What’s wrong with Marcy asking how Jeremy is feeling about the reunion and asking if HE has any concerns or anxieties. I bet he does too! That’s also a great way to open a discussion and likely, he will reciprocate the concern. It’s also a good way to disarm his current guilt about being late. Think about it, how many people get uptight when they’re late? Possibly everyone. So diffusing the situation is an EXCELLENT way to start.

Both people in the relationship have power, not just one. If you’re feeling anxiety, try asking how the OTHER person is doing instead of blaming them for not asking you how you’re doing. Accept responsibility in a relationship instead of finding a reason to blame your partner.

If both people subscribe to this philosophy then their ensuring the happiness of their partner and not only will both be happy, but the atmosphere of mutual respect will inherently make each other engage in a positive, respectful environment. Simple.

So back to the article’s theme of ‘neglect vs. abuse’, you could re-read the set up paragraph and find that Marcy is in fact neglecting Jeremy’s emotions. This too would be a trap however. Just more laying blame and finding fault in the other person. Look within to empower yourself Marcy. There’s a reason you’re with Jeremy in the first place, so trust in his good qualities and help him by bringing out those good qualities instead of setting him up for failure by forcing him to read you and expecting he’ll be perfect at this everytime.

    Jonice - June 3, 2020 Reply

    Hi Pat, thanks for your thoughts. I did change paragraph 1 to make it more clear that Jeremy had been made aware beforehand of Marcy’s fears about attending the reunion and why. It was indicated before, but I made it more clearcut. You are absolutely correct that communication is key to expecting emotional attunement from someone. No one can expect to have their mind read!

Graham Pringle - September 13, 2017 Reply

Hi Jonice,

I think your work is very, very important.

5 things is a lot to remember and, at this level of detail I would add a sixth, ‘plan for positive outcome’.

Would it help to re-work guidelines, and adhere to 5 plus or minus 2 things??:

1 create safety now,
2 process this moment,
3 integrate what you learn into a plan.

That makes 3 things to remember under pressure. Certainly, I get flustered and need simple guides. On reflection….there are too many words in my suggestion.

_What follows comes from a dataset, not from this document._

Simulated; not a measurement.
{"formula": "C13H14FNO2S2Si", "space_group": "P-1", "property": "effective masses", "method": {"name": "r²SCAN+rVV10 without spin–orbit coupling or phonons, as the bare bands' conductivity masses, averaged over each edge's carriers at 300 K", "program": "The DFT code and BoltzTraP2 26.3.1"}, "notes": ["A carrier's mass is the harmonic mean over directions.", "The distance to the next band is the least at one k-point, among the states within 0.1 eV of the edge.", "A density-of-states mass gives the effective density of states at 300 K, and can lie under the conductivity mass where a band isn't parabolic.", "Values are capped at 50 mₑ. A heavier mass is only rough, and the interpolation's noise can make it far too light.", "Coordinates of k are in the reciprocal axes of the conventional cell.", "The remaining notes are on the crystal's structure and ground state.", "In a crystal of molecules, the gap in r²SCAN+rVV10 was typically 35 to 45% narrower than by G₀W₀ in our tests."], "values": {"electron_mass_mₑ": 46, "electron_masses_by_direction_mₑ": {"at 18° from [1−10]": 25, "at 20° from a": 48, "at 5° from the normal to the ab plane": "over 50"}, "electron_density_of_states_mass_mₑ": 11, "effective_density_of_conduction_states_at_300_K_per_cm3": 9.4e+20, "conduction_bottom_at": "zone-boundary point k = (0, 0, 0.5)", "distance_to_the_next_conduction_band_eV": 0.07, "hole_mass_mₑ": 12, "hole_masses_by_direction_mₑ": {"at 3° from a": 4.6, "along b": 45, "normal to the ab plane": "over 50"}, "hole_density_of_states_mass_mₑ": 8.9, "effective_density_of_valence_states_at_300_K_per_cm3": 6.7e+20, "valence_top_at": "zone-boundary point k = (0, 0, 0.5)", "distance_to_the_next_valence_band_eV": 0.1}, "structure": {"cell": {"a": 6.926, "b": 8.569, "c": 13.303, "alpha": 74.7, "beta": 75.69, "gamma": 87.06}, "sites": [["N", "2i", 0.1007, 0.3421, 0.1549], ["H", "2i", 0.0831, 0.8082, 0.1148], ["H", "2i", 0.0759, 0.1471, 0.6806], ["H", "2i", 0.1113, 0.9473, 0.7525], ["H", "2i", 0.1775, 0.2212, 0.9791], ["H", "2i", 0.1871, 0.3232, 0.4853], ["H", "2i", 0.1669, -0.0012, 0.6108], ["H", "2i", 0.3357, 0.6725, 0.4271], ["H", "2i", 0.3877, 0.8703, 0.1925], ["H", "2i", 0.3864, 0.2355, 0.8201], ["H", "2i", 0.4296, 0.7302, 0.0489], ["H", "2i", 0.3849, 0.0217, 0.8742], ["H", "2i", 0.4137, 0.3852, 0.5797], ["H", "2i", 0.4644, 0.7283, 0.5116], ["H", "2i", 0.4695, 0.3701, 0.1141], ["Si", "2i", 0.4317, 0.0997, 0.6756], ["C", "2i", 0.0032, 0.3989, 0.2337], ["C", "2i", 0.0284, 0.6838, 0.9026], ["C", "2i", 0.0245, 0.2547, 0.0069], ["C", "2i", 0.1215, 0.7614, 0.0442], ["C", "2i", 0.1432, 0.2751, 0.4254], ["C", "2i", 0.1729, 0.0423, 0.6801], ["C", "2i", 0.2295, 0.6431, 0.8641], ["C", "2i", 0.2818, 0.1621, 0.3864], ["C", "2i", 0.3193, 0.7179, 0.0062], ["C", "2i", 0.3768, 0.6599, 0.9156], ["C", "2i", 0.3994, 0.0631, 0.3581], ["C", "2i", 0.4552, 0.1223, 0.8077], ["C", "2i", 0.4803, 0.7114, 0.4314], ["O", "2i", 0.0186, 0.4384, 0.6268], ["O", "2i", 0.3198, 0.5182, 0.2633], ["S", "2i", 0.1213, 0.4604, 0.3205], ["S", "2i", 0.2508, 0.5734, 0.7513], ["F", "2i", 0.0471, 0.7896, 0.5317]], "relaxed_in": "r²SCAN+rVV10", "starting_structure": "a measured one from the Crystallography Open Database"}, "ground_state": {"method": "r²SCAN+rVV10", "program": "dft", "energy_above_hull_meV_per_atom": 390, "magnetic_order": "none"}, "notes_on_the_results": {"notes": ["Electrons, whose edge lies at the zone-boundary point k = (0, 0, 0.5): 25.4 mₑ at 18° from [1−10], 48.5 at 20° from a and 200 at 5° from the normal to the ab plane, with a harmonic mean of 46.2. Their density-of-states mass, with all bands and valleys, is 11.2 mₑ. At the edge's own wavevector, the next band lies 0.16 eV higher. Among the states within 0.1 eV of the edge, that vertical distance falls to about 0.07 eV.", "Holes, whose edge lies at the zone-boundary point k = (0, 0, 0.5): 4.57 mₑ at 3° from a, 45.4 along b and 770 normal to the ab plane, with a harmonic mean of 12.4. Their density-of-states mass, with all bands and valleys, is 8.91 mₑ. At the edge's own wavevector, the next band lies 0.28 eV lower. Among the states within 0.1 eV of the edge, that vertical distance falls to about 0.10 eV."], "on_the_method": {"known_error": "We have no test on crystals of molecules or on bands as narrow as its electrons' and holes', whose masses depend strongly on the functional, and whose real carriers often hop as small polarons."}}, "run_times": {"this_property": ["r²SCAN+rVV10 single point with band energies, 5 runs (68 atoms, 18 k-points): from 11 s (bands at 39 k-points) to 2.8 min (bands at 320 k-points) on 16 vCPUs, summing to 6.8 min.", "BoltzTraP2, band interpolation and Boltzmann transport (68 atoms, 5 bands, 292 irreducible k-points): 4 s on 4 vCPUs (AMD EPYC).", "Together these used 1.8 vCPU-hours."]}}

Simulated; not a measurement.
{"formula": "SrPuO2Cl", "space_group": "P2_1/m", "property": "refractive index and optical absorption", "method": {"name": "r²SCAN by independent particles, moved to HSE06's gap, without excitons, local fields, phonons or spin–orbit coupling", "program": "dft", "known_error": "We have no test on magnets, and in our tests on 54 other crystals with direct gaps over 1.2 eV, it missed the refractive index measured below the gap by 3% on average."}, "notes": ["Spin–orbit coupling, which is left out, splits a partly filled f shell, and may change the gap and this spectrum markedly.", "The onsets share the error of HSE06's gap. We have no test on such magnets, and in our tests on four magnetic dioxides of actinides HSE06 missed the measured gap by 0.3 eV on average.", "Coordinates of k are in the reciprocal axes of the conventional cell.", "The remaining notes are on the crystal's structure and ground state.", "A partly filled 5f shell has several states in r²SCAN, and a calculation can end in one that is up to 0.1 eV per atom above the lowest, with another gap and another ranking of the magnetic orders.", "r²SCAN puts the filled 5f levels of plutonium too high and the empty ones too low, so the real gap may be much wider than r²SCAN's, as it was by 1.5 to 2 eV in our tests of three dioxides.", "The ground state's two gaps alone don't show whether spin–orbit coupling has inverted the bands.", "With spin–orbit coupling a gap in r²SCAN is usually too narrow, unless the bands are inverted, so it needn't be nearer the real one than the gap without.", "r²SCAN can choose the wrong magnetic order, or give one to a crystal that really has none."], "caution": "Some of these results are doubtful; see the notes after them.", "structure": {"cell": {"a": 6.753, "b": 4.294, "c": 7.917, "beta": 108.9}, "sites": [["Sr", "2e", 0.1748, 0.25, 0.4254], ["Pu", "2e", 0.1713, 0.25, 0.9239], ["O", "2e", 0.9533, 0.25, 0.0925], ["O", "2e", 0.9932, 0.25, 0.6453], ["Cl", "2e", 0.5373, 0.25, 0.2655]], "relaxed_in": "r²SCAN", "starting_structure": "a calculated one from the Open Quantum Materials Database"}, "values": {"refractive_index_at_long_wavelengths": 1.91, "electronic_permittivity": 3.64, "refractive_index_at_589_nm": 2.03, "refractive_index_at_589_nm_by_polarisation": {"at 54° from a": 1.92, "at 35° from c": 2.0, "along b": 2.17}, "birefringence_at_long_wavelengths": 0.112, "birefringence_at_589_nm": 0.248, "abbe_number": null, "onset_of_direct_absorption_at_1_per_μm_eV": 2.33, "onset_above_band_gap_eV": 0.09, "onset_of_direct_absorption_at_10_per_μm_eV": 2.56, "direct_absorption_at_589_nm_per_μm": 0, "efficiency_of_an_ideal_solar_cell_0.5_μm_thick_by_direct_absorption_percent": 15.2}, "ground_state": {"method": "r²SCAN", "program": "dft", "energy_above_hull_meV_per_atom": 89, "magnetic_order": "ferromagnetic", "kind_of_order_is_decided_in_this_method": false}, "notes_on_the_results": {"notes": ["Every transition is moved up by 1.61 eV, which makes the least direct gap 2.24 eV, as in HSE06. That is also its band gap.", "The transition across r²SCAN's least direct gap, at the zone-boundary point k = (0.5, 0, −0.5), is forbidden or nearly so: its Kane energy 2|p|²/m is under 0.01 eV. No transition at that point up to 3.0 eV higher has a mean Kane energy of 1 eV.", "Some polarisation reaches 1 per μm at 2.31 eV, and at 2.62 eV all of them do, a spread of 0.32 eV. The first polarisation lies at 26° from a and the last at 30° from c, 75° apart.", "Up to 9 eV, the mean ε₂, smoothed by 0.1 eV, has peaks of 1.2 at 2.7 eV, 0.80 at 3.8 eV and 1.7 at 6.5 eV.", "The mean index rises by 0.3194 from 656 to 486 nm, for an Abbe number of 3.2, which doesn't count, since the crystal absorbs at or near those wavelengths.", "Sunlight (AM1.5G) offers 9.9 mA/cm² above the band gap of 2.24 eV, of which a film 500 nm thick on a mirror, with no reflection at its front, absorbs 8.5. With only the radiative loss of a perfect absorber with that gap, a film's efficiency would be 15.2%. That is as uncertain as the absorption near the edge.", "The shift exceeds the gap that it corrects, so the strength of the absorption near the edge is uncertain. Where that absorption is strong, the index is uncertain too, even at long wavelengths. In a magnet one shift for all transitions is crude, and those within an ion's own shell, which colour many such crystals, are missing. With Pu, spin–orbit coupling could lower the edge by anything from almost nothing to about 1.2 eV, and no value from this spectrum is corrected for that. If p, d or f levels of Pu form a band edge, spin–orbit coupling mixes them, which can brighten a weak or forbidden transition, though not one that parity forbids, and can shrink the spread between polarisations. r²SCAN misplaces the f levels of Pu, so the transitions from or to them are unreliable.", "The remaining notes are on the crystal's structure and ground state.", "The ground state's moments on plutonium are the spins alone, without the orbital moments that spin–orbit coupling brings. The real moments on plutonium, and their order, may be quite different, or they may vanish.", "The magnetic order is undecided, since the lowest states are too close to rank with confidence."]}, "run_times": {"this_property": ["HSE06 single point with band energies, 2 runs (10 atoms, 45 k-points, bands at 9 k-points, spin-polarised): 3.9 to 7.0 min each on 16 vCPUs (Intel Xeon).", "PBEsol+U single point, 2 runs (10 atoms, 12 k-points, spin-polarised): 9 to 18 s each on 4 vCPUs (Intel Xeon).", "PBEsol+U search for the lowest filling of the orbitals (10 atoms, 12 k-points, spin-polarised, light settings): 39 s on 4 vCPUs (Intel Xeon).", "r²SCAN single point with independent-particle optics, 2 runs (10 atoms, 240 k-points, spin-polarised): 53 s (1 k-point for the optics, 49 empty bands) and 8.5 min (76 empty bands, k·p interpolation between the k-points) on 16 vCPUs (Intel Xeon).", "Together these used 5.5 vCPU-hours."]}}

Emotional neglect is subtle yet tough, which is why your work deserves attention.

Maddie - September 12, 2017 Reply

Thank you again for an example of what “the right way” looks like. I like the way you give an example of what emotional neglect looks like, then follow with what to do instead. I experienced both emotional abuse and emotional neglect as a child. Because I did not get “the right way” modeled for me or taught to me I often find myself in social situations not knowing what to do and I wind up freezing. I am learning that emotional connection is the key. As a child I had either bad connection or no connection. What I am learning is that good emotional connection is filling the emptiness I have felt for so long. I am learning to initiate connection and to recognize and receive it when it is offered to me. I am even coaching my husband to be more emotionally connected with me. Wonderful!